The casino nature of events continued into Sunday's Sprint race when teams and drivers were presented with a still very wet – but potentially drying – track for the start of the race. Stefano Coletti and Felipe Nasr placed all their chips on slick tyres, a strategy which paid off with victory for Coletti and second place for Nasr after the early leaders – Berthon, Palmer, Evan and Sorensen – were obliged to pit and abandon their wet weather tyres after Coletti posted fastest lap of the race so far.. A sorting out for the minor places followed a safety car period to remove Takuya Izawa's beached car, with Vandoorne eventually claiming the third podium spot.
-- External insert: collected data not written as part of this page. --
Computed values

Compound; Case; Method; Result
pair of neutral Cl and Ba atoms in vacuum; lowest-energy electronic state found; scalar-relativistic r²SCAN; "relative energy E_rel of the second-lowest vs. the lowest electronic configuration found at 0.25 Å 0.20 eV; relative energy E_rel of the second-lowest vs. the lowest electronic configuration found at 0.3 Å 0.22 eV; relative energy E_rel of the second-lowest vs. the lowest electronic configuration found at 0.35 Å 0.34 eV; relative energy E_rel of the second-lowest vs. the lowest electronic configuration found at 1 Å 0.35 eV; relative energy E_rel of the second-lowest vs. the lowest electronic configuration found at 1.1 Å 0.06 eV; relative energy E_rel of the second-lowest vs. the lowest electronic configuration found at 1.2 Å 0.80 eV"
an isolated pair of neutral K and Sn atoms; lowest electronic state found; scalar-relativistic r²SCAN; "relative energy E_rel of the second-lowest vs. the lowest electronic configuration found at 0.4 Å 0.25 eV; relative energy E_rel of the second-lowest vs. the lowest electronic configuration found at 0.45 Å 0.45 eV; relative energy E_rel of the second-lowest vs. the lowest electronic configuration found at 0.5 Å 0.28 eV; relative energy E_rel of the second-lowest vs. the lowest electronic configuration found at 0.7 Å 0.99 eV; relative energy E_rel of the second-lowest vs. the lowest electronic configuration found at 0.9 Å 0.15 eV; relative energy E_rel of the second-lowest vs. the lowest electronic configuration found at 1 Å 0.46 eV"
pair of neutral Rh and La atoms in vacuum; lowest-energy electronic state found; scalar-relativistic r²SCAN; "relative energy E_rel of the second-lowest vs. the lowest electronic configuration found at 1.3 Å 0.86 eV; relative energy E_rel of the second-lowest vs. the lowest electronic configuration found at 1.4 Å 0.74 eV; relative energy E_rel of the second-lowest vs. the lowest electronic configuration found at 1.5 Å 0.63 eV; relative energy E_rel of the second-lowest vs. the lowest electronic configuration found at 1.6 Å 0.59 eV; relative energy E_rel of the second-lowest vs. the lowest electronic configuration found at 1.8 Å 0.63 eV; relative energy E_rel of the second-lowest vs. the lowest electronic configuration found at 2 Å 0.76 eV"
pair of neutral Xe and Ba atoms in vacuum; lowest-energy electronic state found; scalar-relativistic r²SCAN; "relative energy E_rel of the second-lowest vs. the lowest electronic configuration found at 2.2 Å 0.47 eV; relative energy E_rel of the second-lowest vs. the lowest electronic configuration found at 2.4 Å 0.47 eV; relative energy E_rel of the second-lowest vs. the lowest electronic configuration found at 2.6 Å 0.45 eV; relative energy E_rel of the second-lowest vs. the lowest electronic configuration found at 2.8 Å 0.43 eV; relative energy E_rel of the second-lowest vs. the lowest electronic configuration found at 3 Å 0.41 eV; relative energy E_rel of the second-lowest vs. the lowest electronic configuration found at 3.25 Å 0.40 eV"
pair of neutral Si and Tl atoms in vacuum; lowest-energy electronic state found; scalar-relativistic r²SCAN; "relative energy E_rel of the second-lowest vs. the lowest electronic configuration found at 2 Å 0.09 eV; relative energy E_rel of the second-lowest vs. the lowest electronic configuration found at 2.2 Å 0.60 eV"
pair of neutral Ba and Tl atoms in vacuum; lowest-energy electronic state found; scalar-relativistic r²SCAN; "relative energy E_rel of the second-lowest vs. the lowest electronic configuration found at 1.4 Å 0.88 eV; relative energy E_rel of the second-lowest vs. the lowest electronic configuration found at 1.5 Å 0.77 eV; relative energy E_rel of the second-lowest vs. the lowest electronic configuration found at 1.6 Å 0.66 eV; relative energy E_rel of the second-lowest vs. the lowest electronic configuration found at 1.8 Å 0.44 eV; relative energy E_rel of the second-lowest vs. the lowest electronic configuration found at 2 Å 0.22 eV; relative energy E_rel of the second-lowest vs. the lowest electronic configuration found at 2.2 Å 0.02 eV"
pair of neutral Mg and Rh atoms in vacuum; lowest-energy electronic state found; scalar-relativistic r²SCAN; "relative energy E_rel of the second-lowest vs. the lowest electronic configuration found at 0.2 Å 0.77 eV; relative energy E_rel of the second-lowest vs. the lowest electronic configuration found at 0.25 Å 0.75 eV; relative energy E_rel of the second-lowest vs. the lowest electronic configuration found at 0.3 Å 0.67 eV; relative energy E_rel of the second-lowest vs. the lowest electronic configuration found at 0.35 Å 0.54 eV; relative energy E_rel of the second-lowest vs. the lowest electronic configuration found at 0.4 Å 0.31 eV; relative energy E_rel of the second-lowest vs. the lowest electronic configuration found at 0.5 Å 0.92 eV"
pair of neutral Ba and Ta atoms in vacuum; lowest-energy electronic state found; scalar-relativistic r²SCAN; "relative energy E_rel of the second-lowest vs. the lowest electronic configuration found at 0.4 Å 0.27 eV; relative energy E_rel of the second-lowest vs. the lowest electronic configuration found at 1.1 Å 0.76 eV; relative energy E_rel of the second-lowest vs. the lowest electronic configuration found at 1.2 Å 0.53 eV; relative energy E_rel of the second-lowest vs. the lowest electronic configuration found at 1.3 Å 0.22 eV; relative energy E_rel of the second-lowest vs. the lowest electronic configuration found at 1.4 Å 0.67 eV; relative energy E_rel of the second-lowest vs. the lowest electronic configuration found at 1.5 Å 0.20 eV"
pair of neutral C and Ni atoms in vacuum; lowest-energy electronic state found; scalar-relativistic r²SCAN; "relative energy E_rel of the second-lowest vs. the lowest electronic configuration found at 0.5 Å 0.26 eV; relative energy E_rel of the second-lowest vs. the lowest electronic configuration found at 0.6 Å 0.42 eV; relative energy E_rel of the second-lowest vs. the lowest electronic configuration found at 0.7 Å 0.38 eV; relative energy E_rel of the second-lowest vs. the lowest electronic configuration found at 0.8 Å 0.36 eV; relative energy E_rel of the second-lowest vs. the lowest electronic configuration found at 0.9 Å 0.31 eV; relative energy E_rel of the second-lowest vs. the lowest electronic configuration found at 1 Å 0.21 eV"
pair of neutral Sr and In atoms in vacuum; lowest-energy electronic state found; scalar-relativistic r²SCAN; "relative energy E_rel of the second-lowest vs. the lowest electronic configuration found at 0.7 Å 0.36 eV; relative energy E_rel of the second-lowest vs. the lowest electronic configuration found at 0.8 Å 0.28 eV; relative energy E_rel of the second-lowest vs. the lowest electronic configuration found at 0.9 Å 0.43 eV; relative energy E_rel of the second-lowest vs. the lowest electronic configuration found at 1 Å 0.43 eV; relative energy E_rel of the second-lowest vs. the lowest electronic configuration found at 1.1 Å 0.39 eV; relative energy E_rel of the second-lowest vs. the lowest electronic configuration found at 1.2 Å 0.34 eV"
pair of neutral Nb and Cs atoms in vacuum; lowest-energy electronic state found; scalar-relativistic r²SCAN; "relative energy E_rel of the second-lowest vs. the lowest electronic configuration found at 2.2 Å 0.18 eV; relative energy E_rel of the second-lowest vs. the lowest electronic configuration found at 2.4 Å 0.61 eV; relative energy E_rel of the second-lowest vs. the lowest electronic configuration found at 2.6 Å 0.80 eV; relative energy E_rel of the second-lowest vs. the lowest electronic configuration found at 2.8 Å 0.67 eV"
pair of neutral Mn and Zr atoms in vacuum; lowest-energy electronic state found; scalar-relativistic r²SCAN; "relative energy E_rel of the second-lowest vs. the lowest electronic configuration found at 1.6 Å 0.25 eV; relative energy E_rel of the second-lowest vs. the lowest electronic configuration found at 1.8 Å 0.75 eV; relative energy E_rel of the second-lowest vs. the lowest electronic configuration found at 2 Å 0.77 eV"
pair of neutral Mo and Ir atoms in vacuum; lowest-energy electronic state found; scalar-relativistic r²SCAN; "relative energy E_rel of the second-lowest vs. the lowest electronic configuration found at 0.8 Å 0.08 eV; relative energy E_rel of the second-lowest vs. the lowest electronic configuration found at 0.9 Å 0.14 eV; relative energy E_rel of the second-lowest vs. the lowest electronic configuration found at 1 Å 0.39 eV; relative energy E_rel of the second-lowest vs. the lowest electronic configuration found at 1.1 Å 0.06 eV; relative energy E_rel of the second-lowest vs. the lowest electronic configuration found at 1.2 Å 0.19 eV; relative energy E_rel of the second-lowest vs. the lowest electronic configuration found at 1.3 Å 0.58 eV"
an isolated pair of neutral Se and Hg atoms; lowest electronic state found; scalar-relativistic r²SCAN; "relative energy E_rel of the second-lowest vs. the lowest electronic configuration found at 2 Å 0.96 eV; relative energy E_rel of the second-lowest vs. the lowest electronic configuration found at 2.2 Å 0.44 eV; relative energy E_rel of the second-lowest vs. the lowest electronic configuration found at 2.4 Å 0.02 eV"
an isolated pair of neutral Al and Ir atoms; lowest electronic state found; scalar-relativistic r²SCAN; "relative energy E_rel of the second-lowest vs. the lowest electronic configuration found at 0.8 Å 0.28 eV; relative energy E_rel of the second-lowest vs. the lowest electronic configuration found at 0.9 Å 0.47 eV; relative energy E_rel of the second-lowest vs. the lowest electronic configuration found at 1 Å 0.06 eV; relative energy E_rel of the second-lowest vs. the lowest electronic configuration found at 1.1 Å 0.25 eV; relative energy E_rel of the second-lowest vs. the lowest electronic configuration found at 1.2 Å 0.43 eV; relative energy E_rel of the second-lowest vs. the lowest electronic configuration found at 1.3 Å 0.70 eV"
pair of neutral Nb and Au atoms in vacuum; lowest-energy electronic state found; scalar-relativistic r²SCAN; "relative energy E_rel of the second-lowest vs. the lowest electronic configuration found at 0.8 Å 0.08 eV; relative energy E_rel of the second-lowest vs. the lowest electronic configuration found at 0.9 Å 0.10 eV; relative energy E_rel of the second-lowest vs. the lowest electronic configuration found at 1 Å 0.36 eV; relative energy E_rel of the second-lowest vs. the lowest electronic configuration found at 1.1 Å 0.63 eV; relative energy E_rel of the second-lowest vs. the lowest electronic configuration found at 1.2 Å 0.36 eV; relative energy E_rel of the second-lowest vs. the lowest electronic configuration found at 1.3 Å 0.01 eV"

But the intense race to the chequered flag was always between Coletti and Nasr, with the Monegasque prevailing for Race Engineering by a little over 1 second from Carlin's man. In fourth place, Søorensen again showed that he has taken to GP2 like the proverbial duck to water, while Hilmer's John Lancaster edged ahead of Palmer for fifth, and the final points going to Rossi and Britain's Adrian Quaife-Hobbs (Rapax) seventh and eighth. Along the way, Coletti sweetened his win with the two bonus points for faster lap of the race. With just eight championship points separating them – and 27 points behind second-placed Nasr – Colatti is now locked into a three-way battle with Cecotto and Evans for third place in the table.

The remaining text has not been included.